Paul Sorrell - April 1, 2013

Director: Michael Haneke Reviewer: Paul Sorrell 

With its one-word title functioning as both a statement and a question, Amour is a perceptive, compassionate and deeply intelligent study of an elderly couple struggling to cope with the sudden impact of illness and disability. It is a film about intimacy, tenderness, patience and devotion, but also about fragility and frustration and the limits of commitment when one person is faced with caring for someone who can do almost nothing for themselves.

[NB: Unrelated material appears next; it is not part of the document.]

0.6165], ["O", 0.3627, 0.3645, 0.8341], ["Er", 0.6246, 0.7001, 0.6998], ["Er", 0.28, 0.0554, 0.6999], ["O", 0.8397, 0.9524, 0.9031], ["Er", 0.838, 0.8301, 0.6423], ["Er", 0.7246, 0.296, 0.9353], ["O", 0.1078, 0.3805, 0.7973], ["Er", 0.9813, 0.4075, 0.7045], ["N", 0.0845, 0.3162, 0.6736], ["Er", 0.2264, 0.117, 0.8259], ["N", 0.1526, 0.8547, 0.9177], ["O", 0.085, 0.1594, 0.8548], ["Er", 0.7382, 0.9005, 0.7599], ["O", 0.3974, 0.5883, 0.6677], ["O", 0.641, 0.7686, 0.6154], ["Ba", 0.8602, 0.3509, 0.7947], ["O", 0.2099, 0.1851, 0.7224], ["Er", 0.4921, 0.0745, 0.7717], ["O", 0.4025, 0.9462, 0.6678], ["Er", 0.9611, 0.721, 0.6986], ["O", 0.2182, 0.3488, 0.6165], ["N", 0.5823, 0.0304, 0.6165], ["O", 0.513, 0.2211, 0.9128], ["Er", 0.5093, 0.1602, 0.6426], ["O", 0.6417, 0.354, 0.6156], ["Ba", 0.5038, 0.4841, 0.6361], ["O", 0.5512, 0.6154, 0.9101], ["O", 0.8469, 0.5099, 0.7201], ["O", 0.2477, 0.1858, 0.7848], ["O", 0.1713, 0.8252, 0.721], ["N", 0.7138, 0.4467, 0.8352], ["Er", 0.1432, 0.2785, 0.7627], ["N", 0.4329, 0.4854, 0.9617], ["Er", 0.6352, 0.8145, 0.8862], ["Er", 0.7689, 0.0078, 0.9437], ["Er", 0.8365, 0.5003, 0.6439], ["O", 0.4779, 0.1008, 0.724], ["O", 0.0062, 0.6743, 0.8518], ["Er", 0.2509, 0.7371, 0.8811], ["O", 0.2694, 0.6451, 0.8399], ["Er", 0.1703, 0.1394, 0.6405], ["N", 0.279, 0.3997, 0.9574], ["O", 0.6951, 0.2925, 0.6692], ["O", 0.9611, 0.0263, 0.6163], ["O", 0.4463, 0.1409, 0.8128], ["N", 0.2429, 0.0104, 0.6115], ["Er", 0.0737, 0.3547, 0.9367], ["O", 0.6352, 0.3922, 0.9626], ["N", 0.0721, 0.926, 0.6681], ["O", 0.9576, 0.4344, 0.9616], ["Ba", 0.0816, 0.9271, 0.7634], ["Er", 0.3943, 0.9589, 0.9363], ["Er", 0.6708, 0.6197, 0.9465], ["O", 0.2885, 0.0886, 0.9635], ["Er", 0.3912, 0.6528, 0.9371], ["O", 0.8656, 0.2195, 0.9151], ["Er", 0.8794, 0.4721, 0.8674], ["Ba", 0.0299, 0.8977, 0.8764], ["Er", 0.2854, 0.7205, 0.7378], ["Er", 0.1707, 0.5014, 0.6449], ["Ba", 0.9493, 0.067, 0.7046]]}, "structure_after_r2scan": {"lattice_angstrom": [[9.567, 5.524, 0.0], [-9.567, 5.524, 0.0], [0.0, 0.0, 48.544]], "sites_fractional": [["Ga", 0.9943, 0.4929, 0.5803], ["Ga", 0.1763, 0.8549, 0.5799], ["Ga", 0.9937, 1.0, 0.5798], ["Ga", 0.1722, 0.3306, 0.5809], ["Ga", 0.3262, 0.676, 0.5809], ["Ga", 0.3203, 0.1384, 0.5796], ["Ga", 0.4968, 0.4983, 0.5704], ["Ga", 0.6584, 0.8225, 0.5797], ["Ga", 0.5136, 0.0027, 0.5817], ["Ga", 0.6623, 0.3349, 0.5795], ["Ga", 0.8401, 0.6666, 0.5787], ["Ga", 0.8277, 0.1634, 0.5707], ["N", 0.1576, 0.6694, 0.5672], ["N", 0.3482, 0.9974, 0.5627], ["N", 0.165, 0.1625, 0.5659], ["N", 0.3305, 0.5056, 0.5662], ["N", 0.498, 0.829, 0.5656], ["N", 0.4877, 0.3236, 0.5661], ["N", 0.6697, 0.6624, 0.5643], ["N", 0.8244, 0.9926, 0.5649], ["N", 0.6673, 0.1742, 0.5637], ["N", 0.8315, 0.4968, 0.5653], ["N", 0.0009, 0.8384, 0.5654], ["N", 0.0039, 0.3297, 0.5656], ["Ga", 0.1653, 0.6681, 0.5261], ["Ga", 0.3354, 0.9992, 0.5241], ["Ga", 0.1667, 0.1661, 0.5255], ["Ga", 0.3306, 0.5015, 0.5246], ["Ga", 0.4992, 0.8333, 0.5256], ["Ga", 0.498, 0.3291, 0.5245], ["Ga", 0.6695, 0.6684, 0.524], ["Ga", 0.8325, 0.997, 0.5242], ["Ga", 0.6637, 0.1668, 0.5239], ["Ga", 0.8333, 0.4995, 0.5252], ["Ga", 0.001, 0.8343, 0.5252], ["Ga", 0.0024, 0.3349, 0.5246], ["N", 0.0, 0.5, 0.5113], ["N", 0.1667, 0.8333, 0.5113], ["N", 0.0, 0.0, 0.5113], ["N", 0.1667, 0.3333, 0.5113], ["N", 0.3333, 0.6667, 0.5113], ["N", 0.3333, 0.1667, 0.5113], ["N", 0.5, 0.5, 0.5113], ["N", 0.6667, 0.8333, 0.5113], ["N", 0.5, 0.0, 0.5113], ["N", 0.6667, 0.3333, 0.5113], ["N", 0.8333, 0.6667, 0.5113], ["N", 0.8333, 0.1667, 0.5113], ["Ga", 0.0, 0.5, 0.471], ["Ga", 0.1667, 0.8333, 0.471], ["Ga", 0.0, 0.0, 0.471], ["Ga", 0.1667, 0.3333, 0.471], ["Ga", 0.3333, 0.6667, 0.471], ["Ga", 0.3333, 0.1667, 0.471], ["Ga", 0.5, 0.5, 0.471], ["Ga", 0.6667, 0.8333, 0.471], ["Ga", 0.5, 0.0, 0.471], ["Ga", 0.6667, 0.3333, 0.471], ["Ga", 0.8333, 0.6667, 0.471], ["Ga", 0.8333, 0.1667, 0.471], ["N", 0.1667, 0.6667, 0.4578], ["N", 0.3333, 1.0, 0.4578], ["N", 0.1667, 0.1667, 0.4578], ["N", 0.3333, 0.5, 0.4578], ["N", 0.5, 0.8333, 0.4578], ["N", 0.5, 0.3333, 0.4578], ["N", 0.6667, 0.6667, 0.4578], ["N", 0.8333, 1.0, 0.4578], ["N", 0.6667, 0.1667, 0.4578], ["N", 0.8333, 0.5, 0.4578], ["N", 0.0, 0.8333, 0.4578], ["N", 1.0, 0.3333, 0.4578], ["Ga", 0.1667, 0.6667, 0.4175], ["Ga", 0.3333, 1.0, 0.4175], ["Ga", 0.1667, 0.1667, 0.4175], ["Ga", 0.3333, 0.5, 0.4175], ["Ga", 0.5, 0.8333, 0.4175], ["Ga", 0.5, 0.3333, 0.4175], ["Ga", 0.6667, 0.6667, 0.4175], ["Ga", 0.8333, 1.0, 0.4175], ["Ga", 0.6667, 0.1667, 0.4175], ["Ga", 0.8333, 0.5, 0.4175], ["Ga", 0.0, 0.8333, 0.4175], ["Ga", 1.0, 0.3333, 0.4175], ["N", 0.0, 0.5, 0.4043], ["N", 0.1667, 0.8333, 0.4043], ["N", 0.0, 0.0, 0.4043], ["N", 0.1667, 0.3333, 0.4043], ["N", 0.3333, 0.6667, 0.4043], ["N", 0.3333, 0.1667, 0.4043], ["N", 0.5, 0.5, 0.4043], ["N", 0.6667, 0.8333, 0.4043], ["N", 0.5, 0.0, 0.4043], ["N", 0.6667, 0.3333, 0.4043], ["N", 0.8333, 0.6667, 0.4043], ["N", 0.8333, 0.1667, 0.4043], ["Ga", 0.0, 0.5, 0.364], ["Ga", 0.1667, 0.8333, 0.364], ["Ga", 0.0, 0.0, 0.364], ["Ga", 0.1667, 0.3333, 0.364], ["Ga", 0.3333, 0.6667, 0.364], ["Ga", 0.3333, 0.1667, 0.364], ["Ga", 0.5, 0.5, 0.364], ["Ga", 0.6667, 0.8333, 0.364], ["Ga", 0.5, 0.0, 0.364], ["Ga", 0.6667, 0.3333, 0.364], ["Ga", 0.8333, 0.6667, 0.364], ["Ga", 0.8333, 0.1667, 0.364], ["N", 0.1667, 0.6667, 0.3508], ["N", 0.3333, 1.0, 0.3508], ["N", 0.1667, 0.1667, 0.3508], ["N", 0.3333, 0.5, 0.3508], ["N", 0.5, 0.8333, 0.3508], ["N", 0.5, 0.3333, 0.3508], ["N", 0.6667, 0.6667, 0.3508], ["N", 0.8333, 1.0, 0.3508], ["N", 0.6667, 0.1667, 0.3508], ["N", 0.8333, 0.5, 0.3508], ["N", 0.0, 0.8333, 0.3508], ["N", 1.0, 0.3333, 0.3508], ["H", 0.3333, 1.0, 0.3298], ["H", 0.1667, 0.1667, 0.3298], ["H", 0.3333, 0.5, 0.3298], ["H", 0.5, 0.8333, 0.3298], ["H", 0.6667, 0.6667, 0.3298], ["H", 0.6667, 0.1667, 0.3298], ["H", 0.8333, 0.5, 0.3298], ["H", 0.0, 0.8333, 0.3298], ["H", 1.0, 0.3333, 0.3298], ["Ga", 0.9966, 0.4896, 0.9994], ["Ga", 0.1923, 0.8217, 0.9916], ["Ga", 0.9916, 0.0135, 0.0014], ["Ga", 0.1812, 0.3408, 0.998], ["Ga", 0.3372, 0.6806, 0.9993], ["Ga", 0.3254, 0.1463, 0.002], ["Ga", 0.4885, 0.4953, 0.0009], ["Ga", 0.6592, 0.823, 0.997], ["Ga", 0.5243, 0.009, 0.9979], ["Ga", 0.6609, 0.344, 0.0005], ["Ga", 0.8536, 0.6795, 0.9994], ["Ga", 0.8142, 0.1636, 0.0], ["N", 0.1594, 0.6561, 0.0131], ["N", 0.3464, 0.992, 0.0123], ["N", 0.1699, 0.1708, 0.0128], ["N", 0.3324, 0.5092, 0.0139], ["N", 0.5079, 0.8381, 0.0138], ["N", 0.4879, 0.3267, 0.0132], ["N", 0.6684, 0.6582, 0.0108], ["N", 0.8192, 0.9999, 0.0126], ["N", 0.6676, 0.1839, 0.0152], ["N", 0.8367, 0.5042, 0.012], ["N", 0.9991, 0.8502, 0.0126], ["N", 0.9996, 0.323, 0.0107], ["Ga", 0.1654, 0.6667, 0.0529], ["Ga", 0.3344, 0.9961, 0.0525], ["Ga", 0.1671, 0.1675, 0.0535], ["Ga", 0.3326, 0.5018, 0.0536], ["Ga", 0.5014, 0.8343, 0.0532], ["Ga", 0.4983, 0.3322, 0.0536], ["Ga", 0.668, 0.6664, 0.0524], ["Ga", 0.8306, 0.999, 0.0532], ["Ga", 0.6658, 0.1678, 0.0543], ["Ga", 0.8342, 0.5011, 0.0531], ["Ga", 0.0018, 0.836, 0.0522], ["Ga", 0.0003, 0.3318, 0.0526], ["N", 0.0, 0.5, 0.0667], ["N", 0.1667, 0.8333, 0.0667], ["N", 0.0, 0.0, 0.0667], ["N", 0.1667, 0.3333, 0.0667], ["N", 0.3333, 0.6667, 0.0667], ["N", 0.3333, 0.1667, 0.0667], ["N", 0.5, 0.5, 0.0667], ["N", 0.6667, 0.8333, 0.0667], ["N", 0.5, 0.0, 0.0667], ["N", 0.6667, 0.3333, 0.0667], ["N", 0.8333, 0.6667, 0.0667], ["N", 0.8333, 0.1667, 0.0667], ["Ga", 0.0, 0.5, 0.107], ["Ga", 0.1667, 0.8333, 0.107], ["Ga", 0.0, 0.0, 0.107], ["Ga", 0.1667, 0.3333, 0.107], ["Ga", 0.3333, 0.6667, 0.107], ["Ga", 0.3333, 0.1667, 0.107], ["Ga", 0.5, 0.5, 0.107], ["Ga", 0.6667, 0.8333, 0.107], ["Ga", 0.5, 0.0, 0.107], ["Ga", 0.6667, 0.3333, 0.107], ["Ga", 0.8333, 0.6667, 0.107], ["Ga", 0.8333, 0.1667, 0.107], ["N", 0.1667, 0.6667, 0.1202], ["N", 0.3333, 1.0, 0.1202], ["N", 0.1667, 0.1667, 0.1202], ["N", 0.3333, 0.5, 0.1202], ["N", 0.5, 0.8333, 0.1202], ["N", 0.5, 0.3333, 0.1202], ["N", 0.6667, 0.6667, 0.1202], ["N", 0.8333, 1.0, 0.1202], ["N", 0.6667, 0.1667, 0.1202], ["N", 0.8333, 0.5, 0.1202], ["N", 0.0, 0.8333, 0.1202], ["N", 1.0, 0.3333, 0.1202], ["Ga", 0.1667, 0.6667, 0.1605], ["Ga", 0.3333, 1.0, 0.1605], ["Ga", 0.1667, 0.1667, 0.1605], ["Ga", 0.3333, 0.5, 0.1605], ["Ga", 0.5, 0.8333, 0.1605], ["Ga", 0.5, 0.3333, 0.1605], ["Ga", 0.6667, 0.6667, 0.1605], ["Ga", 0.8333, 1.0, 0.1605], ["Ga", 0.6667, 0.1667, 0.1605], ["Ga", 0.8333, 0.5, 0.1605], ["Ga", 0.0, 0.8333, 0.1605], ["Ga", 1.0, 0.3333, 0.1605], ["N", 0.0, 0.5, 0.1737], ["N", 0.1667, 0.8333, 0.1737], ["N", 0.0, 0.0, 0.1737], ["N", 0.1667, 0.3333, 0.1737], ["N", 0.3333, 0.6667, 0.1737], ["N", 0.3333, 0.1667, 0.1737], ["N", 0.5, 0.5, 0.1737], ["N", 0.6667, 0.8333, 0.1737], ["N", 0.5, 0.0, 0.1737], ["N", 0.6667, 0.3333, 0.1737], ["N", 0.8333, 0.6667, 0.1737], ["N", 0.8333, 0.1667, 0.1737], ["Ga", 0.0, 0.5, 0.214], ["Ga", 0.1667, 0.8333, 0.214], ["Ga", 0.0, 0.0, 0.214], ["Ga", 0.1667, 0.3333, 0.214], ["Ga", 0.3333, 0.6667, 0.214], ["Ga", 0.3333, 0.1667, 0.214], ["Ga", 0.5, 0.5, 0.214], ["Ga", 0.6667, 0.8333, 0.214], ["Ga", 0.5, 0.0, 0.214], ["Ga", 0.6667, 0.3333, 0.214], ["Ga", 0.8333, 0.6667, 0.214], ["Ga", 0.8333, 0.1667, 0.214], ["N", 0.1667, 0.6667, 0.2272], ["N", 0.3333, 1.0, 0.2272], ["N", 0.1667, 0.1667, 0.2272], ["N", 0.3333, 0.5, 0.2272], ["N", 0.5, 0.8333, 0.2272], ["N", 0.5, 0.3333, 0.2272], ["N", 0.6667, 0.6667, 0.2272], ["N", 0.8333, 1.0, 0.2272], ["N", 0.6667, 0.1667, 0.2272], ["N", 0.8333, 0.5, 0.2272], ["N", 0.0, 0.8333, 0.2272], ["N", 1.0, 0.3333, 0.2272], ["H", 0.3333, 1.0, 0.2482], ["H", 0.1667, 0.1667, 0.2482], ["H", 0.3333, 0.5, 0.2482], ["H", 0.5, 0.8333, 0.2482], ["H", 0.6667, 0.6667, 0.2482], ["H", 0.6667, 0.1667, 0.2482], ["H", 0.8333, 0.5, 0.2482], ["H", 0.0, 0.8333, 0.2482], ["H", 1.0, 0.3333, 0.2482], ["Er", 0.6155, 0.341, 0.7154], ["Er", 0.1676, 0.3965, 0.8363], ["O", 0.3028, 0.7, 0.6187], ["O", 0.794, 0.1844, 0.7128], ["N", 0.6487, 0.7944, 0.9581], ["N", 0.3654, 0.207, 0.6644], ["O", 0.9377, 0.6372, 0.7878], ["O", 0.7634, 0.6435, 0.6697], 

was 0.63 eV off, against 1.03 eV for predicting no change, but among the metal oxides alone it was hardly better than predicting no change. Barriers for electrons failed the same check (1.6 eV off, no better than no change), and oxynitrides, the interface's own dipole and the other properties are unchecked.", "properties": {"barrier for holes": {"bar": "missed, with an error in a change of 0.63 eV, where 0.5 was allowed and predicting no change gives 1.03", "least_change_taken_as_resolved": "0.65 eV"}}, "failed": {"barrier for electrons": "an error in a change of 1.63 eV, against a bar of 0.50 and 1.60 for predicting no change"}}, "known_limit": "Against 12 measured cases on GaN and SiC, ten of this method's conduction edges were within about 0.8 eV, as often high as low. MgO's was about 3 eV too low, and that of an oxide of Al and Ti 1.5 eV too high. So a change in the barrier for electrons between insulators was no better than predicting none. Where our DFT code holds a lanthanide's 4f shell in the core, it uses pslibrary's PAW files with an added f projector. That projector was set by agreement with VASP, so a repeat in VASP isn't wholly independent.", "caveats": ["The learned potential treated Sm as Y. DFT has Sm with its 4f shell in the core, so the edges leave out any 4f levels.", "By our own rule, a cell is partly crystallised if its cations' strongest Bragg peak is over half a perfect crystal's. Glassy ones have 0.15 to 0.4 of it, and some lie between.", "The hybrid's gaps of these glasses can miss those of real films by about 2 eV either way. Silica's is 9.9 eV against a measured 8.9 (Afanas'ev and Stesmans, 2000), and MgO's barriers on GaN are 2.3 eV for holes and 0.1 for electrons, against a measured 1.2 and 2.8 (Supardan and colleagues, 2019)."], "quench_ps": 13.8, "partly_crystallised": false, "strongest_bragg_peak_of_the_cations": 0.3, "barriers_ev": {"electrons": -0.04, "holes": 1.09}, "r2scan_gap_at_one_k_point_ev": 1.599, "largest_force_left_ev_angstrom": 0.07, "structure_from_learned_potential": {"lattice_angstrom": [[9.228, 5.328, 0.0], [-9.228, 5.328, 0.0], [0.0, 0.0, 44.307]], "sites_fractional": [["Si", 0.999, 0.4985, 0.619], ["Si", 0.1616, 0.831, 0.6174], ["Si", 0.0034, 0.9971, 0.6179], ["Si", 0.1639, 0.329, 0.6178], ["Si", 0.3316, 0.6702, 0.6163], ["Si", 0.3369, 0.1739, 0.6189], ["Si", 0.4999, 0.4995, 0.6188], ["Si", 0.6647, 0.8324, 0.6228], ["Si", 0.4977, 0.9996, 0.6191], ["Si", 0.668, 0.3317, 0.6171], ["Si", 0.8309, 0.6648, 0.6178], ["Si", 0.8363, 0.1647, 0.6189], ["C", 0.1634, 0.6655, 0.6039], ["C", 0.3309, 0.0007, 0.6049], ["C", 0.168, 0.167, 0.6038], ["C", 0.3323, 0.4993, 0.6051], ["C", 0.5014, 0.8347, 0.605], ["C", 0.5033, 0.3365, 0.6039], ["C", 0.6641, 0.667, 0.6056], ["C", 0.8327, 0.9962, 0.6055], ["C", 0.6675, 0.1646, 0.6045], ["C", 0.8336, 0.499, 0.6043], ["C", 0.9972, 0.8296, 0.6031], ["C", 0.0, 0.333, 0.6044], ["Si", 0.1657, 0.6664, 0.5614], ["Si", 0.3328, 0.0002, 0.562], ["Si", 0.1668, 0.1667, 0.5615], ["Si", 0.3333, 0.4996, 0.5618], ["Si", 0.5012, 0.8341, 0.5621], ["Si", 0.5006, 0.3341, 0.5615], ["Si", 0.6661, 0.6673, 0.5623], ["Si", 0.8324, 0.9987, 0.5625], ["Si", 0.6667, 0.166, 0.5618], ["Si", 0.8336, 0.4999, 0.5616], ["Si", 0.9995, 0.8328, 0.5612], ["Si", 0.9998, 0.3331, 0.5617], ["C", 0.1667, 0.5, 0.5476], ["C", 0.3333, 0.8333, 0.5476], ["C", 0.1667, 1.0, 0.5476], ["C", 0.3333, 0.3333, 0.5476], ["C", 0.5, 0.6667, 0.5476], ["C", 0.5, 0.1667, 0.5476], ["C", 0.6667, 0.5, 0.5476], ["C", 0.8333, 0.8333, 0.5476], ["C", 0.6667, 1.0, 0.5476], ["C", 0.8333, 0.3333, 0.5476], ["C", 0.0, 0.6667, 0.5476], ["C", 0.0, 0.1667, 0.5476], ["Si", 0.1667, 0.5, 0.5048], ["Si", 0.3333, 0.8333, 0.5048], ["Si", 0.1667, 1.0, 0.5048], ["Si", 0.3333, 0.3333, 0.5048], ["Si", 0.5, 0.6667, 0.5048], ["Si", 0.5, 0.1667, 0.5048], ["Si", 0.6667, 0.5, 0.5048], ["Si", 0.8333, 0.8333, 0.5048], ["Si", 0.6667, 1.0, 0.5048], ["Si", 0.8333, 0.3333, 0.5048], ["Si", 0.0, 0.6667, 0.5048], ["Si", 0.0, 0.1667, 0.5048], ["C", 0.1667, 0.6667, 0.4906], ["C", 0.3333, 0.0, 0.4906], ["C", 0.1667, 0.1667, 0.4906], ["C", 0.3333, 0.5, 0.4906], ["C", 0.5, 0.8333, 0.4906], ["C", 0.5, 0.3333, 0.4906], ["C", 0.6667, 0.6667, 0.4906], ["C", 0.8333, 0.0, 0.4906], ["C", 0.6667, 0.1667, 0.4906], ["C", 0.8333, 0.5, 0.4906], ["C", 0.0, 0.8333, 0.4906], ["C", 0.0, 0.3333, 0.4906], ["Si", 0.1667, 0.6667, 0.448], ["Si", 0.3333, 0.0, 0.448], ["Si", 0.1667, 0.1667, 0.448], ["Si", 0.3333, 0.5, 0.448], ["Si", 0.5, 0.8333, 0.448], ["Si", 0.5, 0.3333, 0.448], ["Si", 0.6667, 0.6667, 0.448], ["Si", 0.8333, 0.0, 0.448], ["Si", 0.6667, 0.1667, 0.448], ["Si", 0.8333, 0.5, 0.448], ["Si", 0.0, 0.8333, 0.448], ["Si", 0.0, 0.3333, 0.448], ["C", 1.0, 0.5, 0.4339], ["C", 0.1667, 0.8333, 0.4339], ["C", 0.0, 0.0, 0.4339], ["C", 0.1667, 0.3333, 0.4339], ["C", 0.3333, 0.6667, 0.4339], ["C", 0.3333, 0.1667, 0.4339], ["C", 0.5, 0.5, 0.4339], ["C", 0.6667, 0.8333, 0.4339], ["C", 0.5, 1.0, 0.4339], ["C", 0.6667, 0.3333, 0.4339], ["C", 0.8333, 0.6667, 0.4339], ["C", 0.8333, 0.1667, 0.4339], ["Si", 1.0, 0.5, 0.3912], ["Si", 0.1667, 0.8333, 0.3912], ["Si", 0.0, 0.0, 0.3912], ["Si", 0.1667, 0.3333, 0.3912], ["Si", 0.3333, 0.6667, 0.3912], ["Si", 0.3333, 0.1667, 0.3912], ["Si", 0.5, 0.5, 0.3912], ["Si", 0.6667, 0.8333, 0.3912], ["Si", 0.5, 1.0, 0.3912], ["Si", 0.6667, 0.3333, 0.3912], ["Si", 0.8333, 0.6667, 0.3912], ["Si", 0.8333, 0.1667, 0.3912], ["C", 0.1667, 0.6667, 0.377], ["C", 0.3333, 0.0, 0.377], ["C", 0.1667, 0.1667, 0.377], ["C", 0.3333, 0.5, 0.377], ["C", 0.5, 0.8333, 0.377], ["C", 0.5, 0.3333, 0.377], ["C", 0.6667, 0.6667, 0.377], ["C", 0.8333, 0.0, 0.377], ["C", 0.6667, 0.1667, 0.377], ["C", 0.8333, 0.5, 0.377], ["C", 0.0, 0.8333, 0.377], ["C", 0.0, 0.3333, 0.377], ["H",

Anne and Georges Laurent are retired piano teachers who have produced a succession of successful young concert performers and now live a limited but contented life in their rambling Parisian apartment. Rather shabby now, their home still retains signs of its former elegance. Through skilful camerawork and dialogue, Haneke draws us into the couple’s domestic routine so that we become intimate observers, almost part of the family. When at breakfast one morning, Anne suddenly becomes totally unresponsive for several minutes, we are as shocked and bewildered as Georges.

We learn that a stroke has paralyzed one side of Anne’s body, and the rest of the film charts Georges’ struggle to deal with his wife’s gradually deteriorating condition. We see the couple learning to cope with a wheelchair, bathing and toileting. Following a second stroke, Anne loses the power to communicate and calls out mutely to indicate her inner distress.

Apart from the brief opening scene set in the theatre, the whole film is shot in the Laurents’ apartment. Their enclosed world is penetrated from time to time by messengers from outside – visits from their daughter, nursing staff or a former pupil; a photo album that recalls a past life in which Anne was active and full of life; a pigeon that repeatedly flies in through an open window. At one point we are shown a series of tightly framed shots of oil paintings of the French countryside – the closest we come to the external world of which Anne and Georges were once a part.

This beautiful and disturbing film reveals many facets as it slowly unfolds before our gaze. One one level it is educational, helping viewers prepare for caring for partners or parents who will inevitably decline with increasing age. It also asks how, in situations like this, the dignity of the defenceless can be preserved, as well as the sanity of those who may be tempted to take on more than their physical and mental resources will allow.

Published in Tui Motu Magazine. April 2013: 29.